→ **Prompt**: As the answer, give a copy of each line below that includes the word "elements".

Collected data
::::
Computed values

| Formula | Symmetry | System | Method | Remark | ΔE$_f$ [eV] | measured |
|---|---|---|---|---|---|---|
| orthorhombic ordered Zr$_{0.75}$Hf$_{0.25}$O$_2$ | Amm2, orthorhombic | neutral V$_{\mathrm{O}}$ (site 6 of 6), 24-atom supercell, elemental reference states | MACE-MPA-0 (machine-learned potential) | - | 5.70 | - |
| rhombohedral ordered GaP$_{0.5}$Sb$_{0.5}$ | R3m, rhombohedral | neutral Sb$_{\mathrm{P}}$, 28-atom supercell, elemental reference states | PET-OMat-S (machine-learned potential) | - | 0.30 | - |
| trigonal Pb$_3$S$_2$Se | P$\bar{3}$m1, trigonal | neutral O$_{\mathrm{i}}$, 36-atom supercell, elemental reference states | SevenNet-0 (machine-learned potential) | - | -0.55 | - |
| fcc Cu | - | neutral V$_{\mathrm{Cu}}$, 27-atom supercell, elemental reference states | GFN1-xTB (tight binding) | - | 0.17 | Cu (fcc, Fm-3m): vacancy formation energy 1.3 eV |
| C16 NiZr$_2$ | I4/mcm, tetragonal | neutral V$_{\mathrm{Ni}}$, Ni-rich limit, 24-atom supercell | PET-OMat-S (machine-learned potential) | - | 2.01 | - |
| monoclinic ordered Ge$_{0.5}$Si$_{2.5}$N$_4$ | Pm, monoclinic | neutral Ge$_{\mathrm{Si}}$ (site 4 of 5), 28-atom supercell, elemental reference states | vdW-DF-cx | doubtful: it includes the strain energy of another functional's geometry | 2.86 | - |
| rhombohedral PbSeSnTe | R3m, rhombohedral | neutral Pb$_{\mathrm{Sn}}$, 28-atom supercell, elemental reference states | PBE | doubtful: it includes the strain energy of another functional's geometry | -0.17 | - |
| Hf2W2C3 | R-3m | neutral C-on-Hf antisite, 28-atom cell, from the pure elements | r²SCAN | doubtful: it includes the strain energy of another functional's geometry | 1.54 | - |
Task: estimate the r²SCAN result for ordered Hf0.5Ti0.5Ni3 (P4/mmm, No. 123).
Answer: energy of formation -0.5 eV per atom

Q: What does r2SCAN+U give for K3Mg2Ti2F13 (Immm, No. 71)?
A: The density is 2.94 g/cm³ and the energy above competing phases is 28 meV/atom.

Q: What does HSEsol give for Cd3In2S6 (R3, No. 146)?
A: The calculated band gap is 2.2 eV.

Q: What does r2SCAN+U give for LiBeMoO3 (Pc)?
A: The volume is 9 Å³ per atom.

Task: estimate the r2SCAN+rVV10 result for LiNbN2 (R-3m, No. 166).
Answer: volume 11 Å³ per atom

Task: estimate the r²SCAN result for CsK4Br5 (Immm).
Answer: net moment 0.0 μB per atom

Task: estimate the r²SCAN result for ScTi3B5O (Cmcm) (no spin).
Answer: shear modulus 211 GPa and Young's modulus 485 GPa

Task: estimate the r²SCAN result for Ta3Ni2SiC (Fd-3m, No. 227).
Answer: density 12.93 g/cm³, energy above competing phases 27 meV/atom, cohesive energy 7.13 eV/atom and states at Fermi level 0.44 per eV per atom

Task: estimate the DD-r2SCANH with spin-orbit coupling result for Rb2Li5B7O14 (Ama2, No. 40).
Answer: excess of the least direct gap over the band gap by DD-r2SCANH 0.26 eV

Q: What does r2SCAN+rVV10 give for TaReTe4 (Pmma, No. 51)?
A: The volume is 26 Å³ per atom.

As measured, HgCr2Se4 (spinel, Fd-3m) has a saturation moment per atom of 0.806 μB.
Task: estimate the r²SCAN result for HgCr2Se4 (Imma).
Answer: net moment 0.9 μB per atom

Q: What does r²SCAN give for K2PbCoO4 (C2)?
A: The volume is 18 Å³ per atom.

Within GGA-PBEsol, MgPdGa (I4mm) (remark: without LO-TO splitting) is found to have a highest optical phonon frequency at Γ of 297 cm-1.
Within r²SCAN+rVV10, Pb3Sn2S5(100) surface (C2/m) (film thickness 10.6 Å) is found to have an ionisation energy of 5.1 eV.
First-principles data

[GGA-PBEsol] Al4NSb3 in I-42m, +1.5% uniaxial strain along [110]: lowest optical phonon frequency at Γ (imaginary shown as negative) = 75.85 cm⁻¹
[HSE] CaInLaZn in F-43m, #216: electronic DOS in a window of about ±0.2 eV centered on the Fermi energy = 0.363 states/eV per atom, average Fermi velocity = 5.965 10⁵ m/s
[GGA-PBEsol] KCO3 in R-3c (remark: without LO-TO splitting): maximum zone-center phonon frequency (no LO-TO splitting) = 1437 cm⁻¹
[r²SCAN] Al4AsSb3 in P-4m2, #115: cell length a = 4.287 Å, lattice parameter c = 12.10 Å, ρ = 4.096 g cm⁻³, mean nearest-neighbour (NN) spacing = 2.608 Å, shortest bond length from Sb to its first coordination sphere = 2.655 Å, distance from Sb to its farthest first-shell neighbor = 2.659 Å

{"formula": "freestanding ZrO2 membrane with (001) faces and 4 cation layers, derived from the polar oIII polymorph (Pca2_1)", "case": "polar axis c, with 2 H2O taken up on each face per 27 Å² cell, faces named by its polarization as cut", "xc": "r2SCAN+rVV10", "remark": "not checked against measurements; the film left that phase as it relaxed, and what it became depends on the search; sensitive to the arrangement of H", "E_vac at the face with positive polarisation charge referenced to E_vac at the face with negative polarisation charge [eV]": -0.02}
{"formula": "Hf single atom on freestanding 1H-MoS2 (monolayer) with a 21.8° tilt grain boundary of 5-7 dislocation cores and S-S bonds", "case": "where it lands, in a periodic sheet of 120 atoms", "xc": "r2SCAN+rVV10", "remark": "the cell has a second, opposite boundary", "HOMO energy referenced to vacuum at the atom-bearing face [eV]": -5.51, "LUMO energy relative to the vacuum level on the atom's side [eV]": -5.45}
{"formula": "α-cristobalite SiO2(101) surface with a single-silanol density of 4.9 nm⁻²", "case": "reaction O-SiMe2(NMe2)* + O → O-SiMe(NMe2)(CH2)* + OH (hydrogen abstraction by a radical; following O-H* + SiMe2(NMe2)2 → O-SiMe2(NMe2)* + HNMe2; the grafted Si is bonded to one O of the surface), 1.63 nm² cell", "xc": "rev-vdW-DF2//r2SCAN+rVV10", "remark": "not checked against measurements", "energy of the separated products relative to the separated reactants [eV]": 0.08, "E(separated products, best site found) − E(separated reactants) [eV]": -0.14}
{"formula": "oxygen vacancy in amorphous In–Ga–O (In:Ga = 1:1)", "case": "180-atom sample no. 8, Fermi level at the conduction band minimum, against ½O2", "xc": "HISS", "remark": "a learned potential made the glass; not checked against measurements", "sum of the lowest formation energy and the long-range migration barrier, charge +2 [eV]": 4.52}
{"formula": "clean (110) facet of W", "case": "reaction Hf(OtBu)4 → C16H35HfO4* + H* (by C-H scission; Hf(OtBu)4 = tetrakis(tert-butoxo)hafnium) at a full inhibitor layer of acetic acid (bound by AcOH → C2H3O2* + ½ H2; 7.4 per nm²), less one molecule per cell,, 1.48 nm² cell, gas at 10 Pa", "xc": "transition-state theory on rev-vdW-DF2//r2SCAN+rVV10", "remark": "not checked against measurements; a higher saddle may lie on the way; with estimated vibrations", "Arrhenius activation energy at 250 °C, relative to the adsorbed state [eV]": 3.19, "log10 of the rate constant from the adsorbed state in s⁻¹ at 250 °C": -21.0, "log10 of the reactive sticking probability at 250 °C": -38.0}
{"formula": "interstitial O at the coincidence interface of RuAl(110) with N-terminated TiN(111)", "case": "one solute atom per 1.64 nm², matched at 13:21 surface cells, rotated by 11.3°, TiN strained by 1.7% and -1.2%", "xc": "RPBE", "remark": "the same calculation in r2SCAN missed its lab check; an idealized interface, with no sites tried inside the TiN", "Rice-Wang change in work of separation per solute atom, solute on the TiN fracture surface (negative if embrittling) [eV]": 0.03}
{"formula": "pair of neutral Mn and Mo atoms in vacuum", "case": "lowest electronic state found, spin-unrestricted", "xc": "scalar-relativistic r2SCAN", "difference between the numbers of majority- and minority-spin electrons at 1.5 Å": 1}
{"formula": "gas-phase reaction SnH3(NHMe) → SnH2 + MeNH2", "xc": "r2SCAN-D4//PBE0-D3(BJ)", "remark": "not checked against measurements", "enthalpy of activation at 298 K (one step) [kJ mol⁻¹]": 172.0}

Calculated properties

According to SevenNet-0 (machine-learned potential), Ti₃Co₅Al₂ (No. 123) (remark: without LO-TO splitting) has a maximum zone-center phonon frequency (no LO-TO splitting) of 308 cm-1.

First-principles data

When a Ge_Hf center in HfZrO₄ (Pc) (polar orthorhombic phase, Hf and Zr in alternate (001) planes, charge +1, spin 1/2, about C1 symmetry, nucleus: Zr with 7 O at 2.01 to 2.39 Å, 2.39 Å from the atom with the most spin) is calculated with DD-PBE0 on HSE06 geometries (remark: the isotropic part is numerically unsure by about 3 MHz; the isotropic part lacks core polarization), the a_iso(⁹¹Zr) is 3.10 MHz.
When a La_Zr center in monoclinic ZrO₂ (charge +2, spin 3/2, about C1 symmetry, nucleus: Zr with 7 O at 2.01 to 2.35 Å, 6.66 Å from the atom with the most spin) is calculated with DD-PBE0 on HSE06 geometries (remark: a lower, rearranged state exists; the isotropic part is numerically unsure by about 3 MHz; the isotropic part lacks core polarization), the a_iso(⁹¹Zr) is 4.54 MHz.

Computed values

DFT (r2SCAN) gives rutile-type FeF2 a largest spin moment on one atom of 3.683 μB. In the lab, it shows an ordered moment of 3.93 μB (rutile, single crystal, for Fe, high-energy nonresonant magnetic x-ray diffraction). DFT-PBE predicts that NdOCl in Cmme (+2% uniaxial strain along [100], other dimensions held) has a largest spin moment on one atom of 2.828 μB, an energy relative to the unstrained cell of 2.935 meV/atom and a uniaxial stress, positive in tension of 2.805 GPa. DFT (r2SCAN) gives cubic Al4 Fe1 Hg1 Se8 in F-43m, #216 a largest spin moment on one atom of 3.422 μB. PBE0 gives ilmenite-type SnMnO3 a largest spin moment on one atom of 4.563 μB. hybrid DFT (HSE06) predicts that cubic La1 O3 V1 in Pm-3m, #221 (remark: doubtful) has a largest spin moment on one atom of 1.407 μB. As measured, La1 O3 V1 (distorted perovskite) has an ordered moment of 1.3 μB (for V, 4.2 K, neutron diffraction). PBE+U predicts that orthorhombic Cd1 Fe1 Nb2 O7 in Ima2, #46 has a largest spin moment on one atom of 3.760 μB. PBE+D3(BJ) predicts that Mo3ReS4Se4 in P-6m2 (+2% biaxial strain in the (0001) plane) (remark: doubtful) has a largest spin moment on one atom of 0.165 μB. rev-vdW-DF2 gives tolbachite (CuCl2) in C2/m, #12 (under +3% shear between [100] and [010]) a largest spin moment on one atom of 0.475 μB, an energy relative to the unstrained cell of 0.639 meV/atom and a shear stress of 0.294 GPa. Experiment gives unstrained CuCl2 (monoclinic layered, C2/m) an ordered moment of 0.5 μB (for Cu, 2 K, neutron powder diffraction). DFT-PBEsol gives monoclinic F8 Mn1 Ni3 in P2/m, #10 (ε_biax = -0.8% in the (001) plane) a largest spin moment on one atom of 4.398 μB, an energy relative to the unstrained cell of 0.654 meV/atom and a mean in-plane stress, positive in tension of -0.904 GPa. PBE+U gives orthorhombic Cr2 Ge1 O5 in Cmc21, #36 a largest spin moment on one atom of 2.980 μB. PBE+U predicts that orthorhombic Lu3 O16 Sc1 V4 in C222, #21 has a largest spin moment on one atom of 0.000 μB. DFT-PBE gives orthorhombic Ni1 Pd1 in Pmmn, #59 (AFM stacking of FM (010) layers) a largest spin moment on one atom of 0.377 μB and an energy relative to the ferromagnetic start of 85.56 meV per Ni atom. hybrid DFT (HSE06) gives orthorhombic O8 Ti2 V1 W1 in Cmmm, #65 (remark: not the ground state) a largest spin moment on one atom of 2.028 μB. DFT (r2SCAN) predicts that monoclinic I1 Mn2 P1 in Cm, #8 has a largest spin moment on one atom of 4.013 μB. DFT (r2SCAN) predicts that Na4AuNiO5 in Cmcm has a largest spin moment on one atom of 1.880 μB. DFT-PBE predicts that CaFeOS in Cmc21 (-1.5% biaxial strain in the (001) plane) has a largest spin moment on one atom of 2.985 μB, an energy relative to the unstrained cell of 2.828 meV/atom and a mean in-plane stress, positive in tension of -1.726 GPa.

Task: estimate the r²SCAN+rVV10 result for ScOCl (space group Pmmn).
Answer: magnetic moment 0.0 Bohr magnetons per atom

Q: What does r2SCAN meta-GGA give for CuMn2F6 (space group P321)?
A: The largest atom-resolved magnetic moment is 4.23 Bohr magnetons, the Js is 0.60 T and the FM stabilisation energy against the most favourable competing order is -2.6 meV per magnetic atom.

Task: estimate the r²SCAN+U result for tetragonal Cs2CrSnCl6 (space group I4/mmm).
Answer: formation energy from the elements -1.7 eV atom⁻¹

Task: estimate the r²SCAN+rVV10 result for orthorhombic TlBiS3 (space group Pnma).
Answer: magnetic moment 0.0 Bohr magnetons per atom

Task: estimate the r2SCAN meta-GGA result for tetragonal CeRuP (space group I4_1md).
Answer: mass per unit volume 7.91 g/cm3, energy relative to competing phases 92 meV per atom, atomization energy per atom 5.64 eV atom⁻¹ and N(EF) 0.81 per eV per atom

Q: What does r²SCAN+U give for Cs9Cr5O12Cl12 (space group I4/m) (remark: the magnetic order is undecided)?
A: The largest atom-resolved magnetic moment is 2.77 Bohr magnetons, the Js is 0.03 T and the FM stabilisation energy against the most favourable competing order is 0.0 meV per magnetic atom.

Task: estimate the HSE06 hybrid DFT result for rhombohedral LaLuO3 (space group R-3c).
Answer: magnetic moment 0.0 Bohr magnetons per atom

Task: estimate the an optimally tuned hybrid (PBE-based, with a spin-orbit correction) result for monoclinic Cd3TeO6.
Answer: computed direct–fundamental bandgap difference (optimally tuned hybrid functional) 0.00 eV

Q: What does r2SCAN meta-GGA give for Cu5ScS4 (space group P2/m)?
A: The V/N is 16 Å^3/atom.

Q: What does HSE06 hybrid DFT give for orthorhombic ordered In0.25Al0.75As (space group Pmn2_1)?
A: The computed lowest direct bandgap is 2.17 eV.

Q: What does r2SCAN meta-GGA give for hexagonal KCaSb (space group P6_3/mmc)?
A: The computed lowest direct bandgap is 1.29 eV.

Task: estimate the r2SCAN meta-GGA result for KMgFe4As4 (space group P4/mmm).
Answer: magnetic moment 0.0 Bohr magnetons per atom

Q: What does r2SCAN meta-GGA give for trigonal CaGdCu2Ge2 (space group P-3m1)?
A: The V/N is 20 Å^3/atom.

Q: What does optB86b-vdW give for BaBO2Cl (space group P21)?
A: The V/N is 19 Å^3/atom.

Q: What does r2SCAN meta-GGA give for tetragonal ScTa4N5 (space group I4/m)?
A: The computed energy gap is 0.0 eV.

Q: What does r2SCAN meta-GGA give for monoclinic SrNpF5 (space group Cc)?
A: The formation energy from the elements is -4.2 eV atom⁻¹.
{"formula": "alpha-plumbic oxide", "case": "uniaxial [100] strain of -2.4%", "experiment": "unstrained PbO2 (Pbcn): volume = 13.49 Å³/atom (diffraction)", "xc": "MACE-MPA-0 (machine-learned potential)", "cell volume per atom [Å³ per atom]": 14.4}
::::
→ **Problem solution**:
| Hf2W2C3 | R-3m | neutral C-on-Hf antisite, 28-atom cell, from the pure elements | r²SCAN | doubtful: it includes the strain energy of another functional's geometry | 1.54 | - |
Answer: formation energy from the elements -1.7 eV atom⁻¹
A: The formation energy from the elements is -4.2 eV atom⁻¹.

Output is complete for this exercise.